|Title||A Fiddle for Angus|
|Year of Publication||2001|
|Authors||Wilson, Budge, and Susan Tooke|
|ISBN Number||0887765009 (hard cover)|
|Descriptors||Aging; Cape Breton Island; English Language; Families; Illustrated; Music; Nova Scotia; Picture Book; Scottish Canadians; Traditions|
In this picture book, Angus is the youngest member of his musical family and does not yet have an instrument of his own. As he grows older, it is no longer enough to hum along when they play. When his parents promise him an instrument, Angus chooses the fiddle. He practices, and when he finally is able to join in, he is elated. This picture book is set in Cape Breton, Nova Scotia, and the illustrations portray both the landscape and the traditional celtic culture.

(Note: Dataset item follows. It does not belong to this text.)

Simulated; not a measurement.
{"formula": "CsLiBr2", "space_group": "P4/nmm", "property": "electric field gradients and quadrupole couplings", "method": {"name": "r²SCAN+rVV10", "program": "dft", "known_error": "In our tests on 74 crystals, 83 quadrupole couplings of various elements lay typically 10% from the measured ones, and within 25% four times in five, though small ones can be far off."}, "notes": ["The gradients are for atoms at rest. Vzz is the tensor's principal value of largest size. A coupling is the size of eQVzz/h, for the isotope's tabulated quadrupole moment Q (Stone, IAEA, INDC(NDS)-0833, 2021). A site's number counts its element's sites in the structure's order.", "The remaining notes are on the crystal's structure and ground state.", "The gap of a halide in r²SCAN+rVV10 is typically 25 to 35% too narrow, by our tests."], "values": {"sites": {"Cs": {"Vzz_1e21_V_per_m2": 2.6, "asymmetry": 0.0, "isotope": "133Cs", "quadrupole_coupling_size_MHz": 0.215, "highest_NQR_line_MHz": 0.046}, "Li": {"Vzz_1e21_V_per_m2": -0.012, "asymmetry": 0.0, "isotope": "7Li", "quadrupole_coupling_size_MHz": 0.012, "highest_NQR_line_MHz": 0.006}, "Br1": {"Vzz_1e21_V_per_m2": -1.58, "asymmetry": 0.0, "Vzz_axis": "along c", "isotope": "79Br", "quadrupole_coupling_size_MHz": 11.8, "highest_NQR_line_MHz": 5.88}, "Br2": {"Vzz_1e21_V_per_m2": 3.94, "asymmetry": 0.0, "Vzz_axis": "along c (towards a neighbouring Li)", "isotope": "79Br", "quadrupole_coupling_size_MHz": 29.4, "highest_NQR_line_MHz": 14.7}}}, "structure": {"origin_choice": 2, "cell": {"a": 5.135, "c": 9.798}, "sites": [["Cs", "2c", 0.25, 0.25, 0.2982], ["Li", "2c", 0.25, 0.25, 0.9157], ["Br", "2a", 0.75, 0.25, 0], ["Br", "2c", 0.25, 0.25, 0.6627]], "relaxed_in": "r²SCAN+rVV10", "starting_structure": "a calculated one from the Materials Project"}, "ground_state": {"method": "r²SCAN+rVV10", "program": "dft", "energy_above_hull_meV_per_atom": 1, "magnetic_order": "none"}, "notes_on_the_results": {"notes": ["By Löwdin's projections, Br1's p orbital along the axis of Vzz holds 1.87 electrons, and the two across it 1.88 each on average; Br2's p orbital along the axis of Vzz holds 1.84 electrons, and the two across it 1.84 each on average. These counts move charge from anions to cations, so they compare only between sites with like neighbours, and to about 0.03 electron. In our tests an imbalance of under 0.2 electron followed the gradient poorly."]}, "run_times": {"this_property": ["r²SCAN+rVV10 single point with electric field gradients (8 atoms, 150 k-points): 8 s on 4 vCPUs (AMD EPYC).", "r²SCAN+rVV10 single point (8 atoms, 150 k-points): 10 s on 4 vCPUs (AMD EPYC).", "Together these used 72 vCPU-seconds."]}}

One of the illustrations depicts a woman who is most likely Cape Breton fiddler Natalie MacMaster. Budge Wilson and Susan Tooke are both from Nova Scotia.
|Age Range|| |
Angus’s immediate family is musically proficient. His mother plays the accordion, and his father plays the whistle. Angus’s brother, Tom, plays the guitar, and his sister, Molly, brings a high clear voice to the family orchestra. But Angus is not pleased with his contribution, namely, humming. When Angus is offered an instrument of his own, he seizes upon the fiddle and takes lessons from local fiddler Murdoch. Months of practice lead to the inevitable for a boy steeped in musical heritage, and he joins the family orchestra as fiddler, now proud of his unique contribution. A Fiddle for Angus fosters not only appreciation for the effort involved in being a musician, but the book also communicates respect for the independence often necessary if we are to feel pride in our accomplishments.